By the end of reading Red April by Santiago Roncagliolo I was incredible upset. Not because of any other reason than the character of Chancaltana has gone through an extreme personality shift such that when his actions outside Ayachuco – population 1,575 – are described I wished that the author continued to describe his story there. I liked it so much, in fact, that I think I may use the name of the prosecutor in one of the passages of Unravelling so that he may continue to live and struggle.

In Ayachuco, a rural region of Peru on the outskirts of civilization, where Sendero Luminosa was once a major power against any sort of Government encroachment, in an area with a large percentage of indigenous people still live traditional lives, a civil war long announced in the press of the capital and its environs continues – though only at a simmer. Commenting on the state of things in the region in a nearby town, prior to an election to be held at gunpoint, one of the soldiers openly states: “There’s no law here. Do you think you’re in Lima? Please.”

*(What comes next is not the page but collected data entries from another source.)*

First-principles data

According to r2SCAN meta-GGA, tetragonal Ag6Al [No. 139] has an a of 2.942 Å, a unit-cell parameter c of 27.41 Å, a density of 9.435 g/cc, an average nearest-neighbor distance ⟨d_NN⟩ of 2.828 Å and a closest atom–atom distance of 2.755 Å.
At the r2SCAN meta-GGA level, tetragonal BeCd2SeTe2 [No. 119] shows an a of 4.273 Å and a unit-cell parameter c of 18.82 Å.
At the r2SCAN meta-GGA level, Bi substituting for Ge (site 3 of 3) in SnGe3SeTe3 [Cm] (1 in 18) shows an a of 14.30 Å, a b-axis length of 4.204 Å, a unit-cell parameter c of 7.879 Å, an average bond length at the dopant site (6 nearest neighbors) of 3.150 Å and a ΔV/V (per-atom volumes) of 1.035 %.
At the DFT (PBEsol) level, triclinic MgSnSb [No. 1] shows an a of 4.710 Å, a b-axis length of 4.725 Å and a unit-cell parameter c of 9.780 Å.
According to r2SCAN+D3(BJ), Zn substituting for Nb (site 1 of 2) in NbSe2 [P63/mmc] (1 in 12) has an a of 3.499 Å, a unit-cell parameter c of 24.81 Å, an average bond length at the dopant site (6 nearest neighbors) of 2.596 Å and a ΔV/V (per-atom volumes) of 0.969 %.
According to r2SCAN meta-GGA, Sr8Sb5S [I-4] has an a of 9.837 Å and a unit-cell parameter c of 10.00 Å.
At the r2SCAN meta-GGA level, the N_{C} defect (site 2 of 3) in rhombohedral Nb2Ti3C5 [No. 166] (site fraction 1/20) shows an a of 3.106 Å, a unit-cell parameter c of 37.94 Å, an average bond length at the dopant site (6 nearest neighbors) of 2.207 Å and a ΔV/V (per-atom volumes) of -0.277 %.
According to r2SCAN meta-GGA, hexagonal cadmium telluride has an a of 4.632 Å, a unit-cell parameter c of 7.597 Å, a density of 5.647 g/cc, an average nearest-neighbor distance ⟨d_NN⟩ of 2.839 Å and a mean interatomic distance between cadmium and its 4 nearest neighbouring atoms of 2.841 Å. When it is measured, a = 4.57, c = 7.47 Å (wurtzite, 298 K) and the density is 5.9 g/cm³ (wurtzite, 300 K).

The military government decreed by Fujimori is highly repressive, it’s ranks are paranoid should their crimes against the people in their zeal for Order come to light and despite the claim that peace has been brought to the region, they still control a number of police and civilian functions. In the interactions between anyone thought to represent the government and “normal people” there is a type of abject, terrified submission to the wishes of the officials that shows just how hard the brutality is against those who did not follow orders. Bolstering their presence are loudspeakers in all four corners of the town square wherein the writing of those that submitted to the government are read aloud, examples for how to behave for everyone listening.

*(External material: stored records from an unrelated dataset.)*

When interstitial Au in 4H-SiC (space group P63mc) (net spin 1 μB at charge +2 and 0 μB at charge +1, in a metastable form at charge +1) is calculated with HISS (remark: such values missed their lab check), the Franck–Condon energy EFC in final charge state +2, from the ground-state geometry of initial charge state +1 is 0.34 eV, the Huang–Rhys factor for lattice relaxation after the charge-state change +1 → +2, evaluated in charge state +2 is 8.3, the effective vibrational energy ħΩ of the charge +2 state along the +2/+1 configuration coordinate is 34 meV, the Franck–Condon energy EFC in final charge state +1, from the ground-state geometry of initial charge state +2 is 0.35 eV, the Huang–Rhys factor for lattice relaxation after the charge-state change +2 → +1, evaluated in charge state +1 is 8.3 and the effective vibrational energy ħΩ of the charge +1 state along the +2/+1 configuration coordinate is 34 meV.
We ran DD-r2SCAN on the point defect F_O in quartz (silica) (space group P3_221, no. 154) (net spin 1 μB at charge 0 and 0 μB at charge -1, in a metastable form at charge 0) (remark: one charge is never the lowest (negative U); it has rearranged away from the named sites; such values missed their lab check) and found that its Franck–Condon energy EFC in final charge state 0, from the ground-state geometry of initial charge state -1 is 3.15 eV and its Franck–Condon energy EFC in final charge state -1, from the ground-state geometry of initial charge state 0 is 3.18 eV.
When the point defect P_N in β-silicon nitride (on the N site with 3 Si neighbours at a mean 1.73 Å, net spin 1 μB at charge +1 and 0 μB at charge 0, in a metastable form at charge 0) is calculated with HSE06 (remark: one charge is never the lowest (negative U); such values missed their lab check), the Franck–Condon energy 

Computed values

Calculations on bismuth replacing tellurium in B1 BaTe (1 in every 16 substituted) with r²SCAN yield a cell length a of 7.073 Å, an average of the 6 shortest interatomic distances from the doping site of 3.574 Å and a change in average atomic volume of 0.364 %.
With GGA-PBEsol, we obtain for Sr2GaTaO6 in I4/m a cell length a of 5.549 Å and a lattice parameter c of 7.935 Å. As measured, it has a = 5.575, c = 7.895 Å (298 K, diffraction).
With GGA-PBEsol, we obtain for KFe2S3 in Cmcm (remark: doubtful) a cell length a of 8.521 Å, a lattice constant b of 10.70 Å, a lattice parameter c of 5.086 Å, a D_calc of 3.538 g cm⁻³, an average nearest-neighbour interatomic distance of 2.291 Å and a minimum interatomic distance of 2.097 Å. Experimentally, KFe2S3 (Cmcm) has a = 9.049, b = 11.019, c = 5.431 Å (diffraction, on the paper's own axes) and a density of 3.04 g/cm³ (rasvumite, from X-ray cell).
With GGA-PBEsol, we obtain for Lu2ScAlO6 in R3 a cell length a of 5.363 Å, a lattice parameter c of 14.05 Å, a D_calc of 7.372 g cm⁻³, an average nearest-neighbour interatomic distance of 2.007 Å and a mean nearest-neighbour (NN) distance of lutetium for a coordination number of 6 of 2.218 Å.
With rev-vdW-DF2, we obtain for MoReSe4 in Cm a cell length a of 13.23 Å, a lattice constant b of 3.255 Å, a lattice parameter c of 5.730 Å, a D_calc of 8.143 g cm⁻³, an average nearest-neighbour interatomic distance of 2.523 Å and an angle β between the conventional lattice vectors a and c of 98.69 °.
Calculations on NaHgH3 in Pm-3m with GGA-PBEsol yield a cell length a of 3.935 Å, a D_calc of 6.174 g cm⁻³, an average nearest-neighbour interatomic distance of 2.131 Å and a mean nearest-neighbour (NN) distance of mercury for a coordination number of 6 of 1.968 Å.
With GGA-PBEsol, we obtain for platinum replacing nickel (14-fold site) in Mg3Ni20B6 in Fm-3m (1 in every 20 substituted) a cell length a of 10.52 Å, an average of the 2 shortest interatomic distances from the doping site of 2.160 Å and a change in average atomic volume of 2.032 %.
Calculations on Heusler Ru2TiSn in Fm-3m with r²SCAN yield a cell length a of 6.260 Å, a D_calc of 9.985 g cm⁻³, an average nearest-neighbour interatomic distance of 2.711 Å and a minimum interatomic distance of 2.711 Å.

Calculations on the AgGeSiP3 (0 1 0) surface (Cm) with RPBE yield a RPBE-calculated oxygen adsorption energy ΔE_O* of 0.16 eV, an energy of adsorption of CO (GGA-RPBE) of -0.22 eV and a RPBE adsorption energy of O relative to that of CO of 0.38 eV.

Calculations on Li3Ti2V3O10 (P-1) with HSE06 yield a site magnetic moment (max.) of 1.51 μB, a magnetization of 0.00 T and an energy of the lowest non-ferromagnetic order relative to the ferromagnetic state of -26 meV per magnetic atom.

With G0W0 with spin-orbit coupling, we obtain for Cd2SiTe4 (I-4) a calculated band-gap energy of 1.85 eV.

Calculations on the (110) surface of ZnMn2F6 (P42/mnm) with r2SCAN yield a H2O adsorption energy using the regularized-restored SCAN (r²SCAN) functional of -1.08 eV.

Santiago Rancagliolo’s literary brushstrokes of the town of Ayachuco, its people and its environs is stark and desolate. Chancaltana has arrived in Ayachuco shortly after an usually corpse has been found – badly burned and missing a limb. Within a few days a number of other corpses are discovered. As Chancaltana seeks to uncover the perpetrator, he discovers a connection between the religious calendar, which will soon draw many domestic and international tourists to the tow because of the religious processions, as well as an ancient, indigenous prophecy and the military.

Sendero Luminoso Poster

Felix Chancaltana Saldivar is an investigative prosecutor that arrives into the town following the death of the previous prosecutor. Electing to return to his town of birth following his wife’s divorce of him for having no ambition, he is an unusual fellow. While he has high-brow cultural aspirations evident in the fact that the meticulously writes reports that may only be read by one or two people. After one such creation, he looks at it and “…repeated to himself with satisfaction that in his lawyer’s heart, a poet struggled to emerge.”

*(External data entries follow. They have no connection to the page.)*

r2SCAN+rVV10//rev-vdW-DF2 predicts that the reaction Ru(Me-amd)(CO)2* → Ru(CO)2* + Me-amd* on Ru(10-11) (Me-amd: N,N'-dimethylacetamidinate) (remark: the same calculation in rev-vdW-DF2 missed its lab check) has an E<sub>a</sub> from the adsorbed reactant of 0.51 eV.
optB88-vdW//rev-vdW-DF2 predicts that the reaction CH3C(C)CH* → CH3CC* + CH* on Ni(111) (remark: the same calculation in rev-vdW-DF2 missed its lab check) has an E<sub>a</sub> from the adsorbed reactant of 1.00 eV.
r2SCAN+rVV10//rev-vdW-DF2 gives the reaction Pt(cod)* → Pt* + cod* on Si-terminated PtSi(011) (axes b < a < c) (cod: 1,5-cyclooctadiene) (remark: the same calculation in rev-vdW-DF2 missed its lab check; the saddle has no imaginary mode on a rigid slab) an E<sub>a</sub> from the adsorbed reactant of 1.72 eV.
RPBE//rev-vdW-DF2 gives the reaction Ir(CH<sub>2</sub>CHCH<sub>2</sub>)(CH<sub>2</sub>CHCH)* → Ir(CH<sub>2</sub>CHCH<sub>2</sub>)* + CH<sub>2</sub>CHCH* on Si-terminated IrSi(011) (axes b < a < c) (remark: the barrier may be too low, as DFT didn't follow the whole path) an E<sub>a</sub> from the adsorbed reactant of 0.28 eV.
optB88-vdW//rev-vdW-DF2 predicts that CHNH* → HCN* + H* on Si-terminated HfSi(210) (b < c < a) (remark: the same calculation in rev-vdW-DF2 missed its lab check) has an E<sub>a</sub> from the adsorbed reactant of 1.39 eV.
rev-vdW-DF2 gives the surface reaction SiHF<sub>3</sub>_ads → SiHF<sub>2</sub>_ads + F_ads on single-crystal Mo(110) (remark: this method missed its lab check; the path may rise further; it probably has a faster way to split; only an estimate, as no saddle converged) an E<sub>a</sub> from the adsorbed reactant of 0.09 eV and a transition-state energy relative to the gas-phase reactant of -0.13 eV.
RPBE//rev-vdW-DF2 predicts that the surface reaction MoO(NH)(OH)Cl<sub>2</sub>(ads) → MoO(NH)Cl<sub>2</sub>(ads) + OH(ads) on Mo/N-terminated β-Mo<sub>2</sub>N(001) has an E<sub>a</sub> from the adsorbed reactant of 0.53 eV.
r2SCAN+rVV10//rev-vdW-DF2 gives the carbon-depositing step COH* → OH* + C* on silicon-terminated Mo<sub>3</sub>Si(110) (remark: the same calculation in rev-vdW-DF2 missed its lab check) an E<sub>a</sub> from the adsorbed reactant of 0.85 eV.
optB88-vdW//rev-vdW-DF2 gives SiBr<sub>3</sub>N(CH<sub>3</sub>)<sub>2</sub>* → SiBr<sub>2</sub>N(CH<sub>3</sub>)<sub>2</sub>* + Br* on Si-terminated TiSi(210) (b < c < a) (remark: the same calculation in rev-vdW-DF2 missed its lab check; the saddle is mainly another motion than the bond's breaking) an E<sub>a</sub> from the adsorbed reactant of 0.30 eV and a transition-state energy relative to the gas-phase reactant of -0.85 eV.
RPBE//rev-vdW-DF2 predicts that CH<sub>3</sub>CHCHC_ads → CH<sub>2</sub>CHCHC_ads + H_ads on silicon-terminated TiSi<sub>2</sub>(111) with the C54 structure (remark: the surface itself rearranges) has an E<sub>a</sub> from the adsorbed reactant of 1.10 eV.
r2SCAN+rVV10//rev-vdW-DF2 predicts that cleavage of bromine from surface-bound SiBr<sub>2</sub>I<sub>2</sub>, with SiBrI<sub>2</sub> and Br both staying adsorbed, on tetragonal MoSi<sub>2</sub>(112) terminated by silicon (remark: the same calculation in rev-vdW-DF2 missed its lab check; an adsorbate has partly split; the barrier may be far too high, as the path may not begin at the reactant's lowest pose; the saddle is mainly another motion than the bond's breaking) has an E<sub>a</sub> from the adsorbed reactant of 1.42 eV.
r2SCAN+rVV10//rev-vdW-DF2 predicts that the reaction RhCp(CO)2* → Rh(cyclo[CCHCHCHCH])(CO)2* + H* on Al/Rh-terminated RhAl(110) (remark: the same calculation in rev-vdW-DF2 missed its lab check) has an E<sub>a</sub> from the adsorbed reactant of 0.72 eV and a transition-state energy relative to the gas-phase reactant of -2.26 eV.
RPBE//rev-vdW-DF2 gives the loss of the CH<sub>3</sub>CH(CH<sub>2</sub>)CH<sub>3</sub> ligand from adsorbed Al(CH<sub>3</sub>CH(CH<sub>2</sub>)CH<sub>3</sub>)(Cp) to form surface-bound Al(Cp) and CH<sub>3</sub>CH(CH<sub>2</sub>)CH<sub>3</sub> species on Al/Ni-terminated NiAl(110) an E<sub>a</sub> from the adsorbed reactant of 0.45 eV.
r2SCAN+rVV10//rev-vdW-DF2 gives the reaction CHC* → CH* + C* on Cu(111) (remark: the same calculation in rev-vdW-DF2 missed its lab check; the saddle has no imaginary mode on a rigid slab) an E<sub>a</sub> from the adsorbed reactant of 2.86 eV.
rev-vdW-DF2 gives HBr* → Br* + H* on Al-terminated Al<sub>3</sub>Ti(110) (remark: this method missed its lab check) an E<sub>a</sub> from the adsorbed reactant of 0.05 eV and a transition-state energy relative to the gas-phase reactant of -0.23 eV.
optB88-vdW//rev-vdW-DF2 predicts that CH<sub>3</sub>CHCH<sub>2</sub>* → CH<sub>3</sub>CHCH* + H* on N/Ti-terminated TiN(100) (remark: the same calculation in rev-vdW-DF2 missed its lab check) has an E<sub>a</sub> from the adsorbed reactant of 1.54 eV and a transition-state energy relative to the gas-phase reactant of 0.91 eV.
RPBE//rev-vdW-DF2 predicts that the elementary step CH<sub>3</sub>CH* → CH<sub>3</sub>* + CH* on CoSi(100) with mixed Co/Si termination has an E<sub>a</sub> from the adsorbed reactant of 1.24 eV.
RPBE//rev-vdW-DF2 gives the reaction RhCl(PF3)* → RhCl* + PF3* on Rh(111) precovered with 2.0 CN per nm² (1.01 nm² cell) (remark: the barrier may be too high, as the path starts above the reactants' lowest state) an E<sub>a</sub> from the adsorbed reactant of 1.26 eV, a transition-state energy relative to the separately adsorbed products of 1.72 eV and a transition-state energy relative to that on the clean surface, both referenced to the gas phase of 0.25 eV.
RPBE//rev-vdW-DF2 predicts that CH<sub>2</sub>CCH* → CHCCH* + H* on Ni/Si-terminated NiSi(111) has an E<sub>a</sub> from the adsorbed reactant of 1.37 eV.
r2SCAN+rVV10//rev-vdW-DF2 predicts that PF<sub>2</sub>* → PF* + F* on the Si-terminated NiSi<sub>2</sub>(111) surface (remark: the same calculation in rev-vdW-DF2 missed its lab check) has an E<sub>a</sub> from the adsorbed reactant of 0.82 eV.
RPBE//rev-vdW-DF2 predicts that the reaction IrF* → Ir* + F* on Ir(111) precovered with 2.9 I per nm² (1.03 nm² cell) has an E<sub>a</sub> from the adsorbed reactant of 1.36 eV, a transition-state energy relative to the separately adsorbed products of 0.50 eV and a transition-state energy relative to that on the clean surface, both referenced to the gas phase of -0.01 eV.
RPBE//rev-vdW-DF2 gives the reaction Al(Cp)* → Al* + (Cp)* on Al-terminated γ-TiAl(110) (remark: may include the slab's own magnetism) an E<sub>a</sub> from the adsorbed reactant of 1.15 eV and a transition-state energy relative to the gas-phase reactant of -0.24 eV.
rev-vdW-DF2 gives CH<sub>3</sub>NH<sub>2</sub>(ads) → CH<sub>3</sub>(ads) + NH<sub>2</sub>(ads) on Al-terminated theta-CuAl<sub>2</sub>(001) (remark: this method missed its lab check) an E<sub>a</sub> from the adsorbed reactant of 1.96 eV and a transition-state energy relative to the gas-phase reactant of 0.84 eV.
r2SCAN+rVV10//rev-vdW-DF2 predicts that CH<sub>3</sub>NH<sub>2</sub>* → CH<sub>3</sub>NH* + H* on the Al-terminated RuAl(100) surface (remark: the same calculation in rev-vdW-DF2 missed its lab check; the program warned about an electronic state) has an E<sub>a</sub> from the adsorbed reactant of 1.07 eV.
optB88-vdW//rev-vdW-DF2 predicts that the reaction SiBr2CH3* → SiBrCH3* + Br* on Si-terminated TaSi2(10-12) (remark: the same calculation in rev-vdW-DF2 missed its lab check) has an E<sub>a</sub> from the adsorbed reactant of 0.04 eV.
rev-vdW-DF2 predicts that the reaction Hf(N(CH3)2)N* → Hf(N(CH3)2)* + N* on Hf/N-terminated HfN(100) (remark: this method missed its lab check; the program warned about an electronic state; the saddle has no imaginary mode on a rigid slab; the top lies below the separated reactants or products) has an E<sub>a</sub> from the adsorbed reactant of 2.67 eV.
r2SCAN+rVV10//rev-vdW-DF2 gives cleavage of fluorine from surface-bound SiF<sub>3</sub>, with SiF<sub>2</sub> and F both staying adsorbed, on tetragonal WSi<sub>2</sub>(112) terminated by silicon (remark: the same calculation in rev-vdW-DF2 missed its lab check; the saddle has no imaginary mode on a rigid slab) an E<sub>a</sub> from the adsorbed reactant of 0.38 eV.
rev-vdW-DF2 predicts that the surface reaction CNH_ads → NH_ads + C<sub>ads</sub> at the Al/Co-terminated (110) surface of CoAl (remark: this method missed its lab check) has an E<sub>a</sub> from the adsorbed reactant of 1.13 eV.
RPBE//rev-vdW-DF2 predicts that the dissociation of adsorbed CHNH into adsorbed HCN and adsorbed H on the Ru/Si-terminated (110) surface of CsCl-type RuSi has an E<sub>a</sub> from the adsorbed reactant of 1.62 eV.
rev-vdW-DF2 gives C<sub>2</sub>H<sub>5</sub>* dissociation to CH<sub>3</sub>* + CH<sub>2</sub>* on CoSi<sub>2</sub>(111)-Si (remark: this method missed its lab check) an E<sub>a</sub> from the adsorbed reactant of 1.71 eV.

By no means a sympathetic character, Chancaltana took a little bit for me to warm up to him. The government functionary type that is always relying upon legal formulas and precedence to guide him, it wasn’t until the end of the novel that his obsession with everything being by the book as well as his fixation with his dead mother finally made sense. It was a little infuriating to not know this aspect of his story for so long, but was a good tension builder for when the story is finally told it’s one suspenseful component among others that results in a crescendo of revelation. As for the romantic subplot, if one can really call it that, let’s just say that even with the norms of the place being what they are what transpires continues the trend of disdain for the character.

Civilians holding up photos of loved ones that were non-combatants killed by the Peruvian military.

I don’t want to reveal too much, as I don’t want to expose any more the elements of this suspenseful small p political thriller that should definitely makes its way to your reading list. Also, here’s a link to historical information on the civil war in Peru. If the book didn’t make you more curious as to the reality of Peru at the time, I’d be highly surprised. I, for one, just put The Corner of the Living: Ayacucho on the Eve of the Shining Path Insurgency on my Amazon wish list.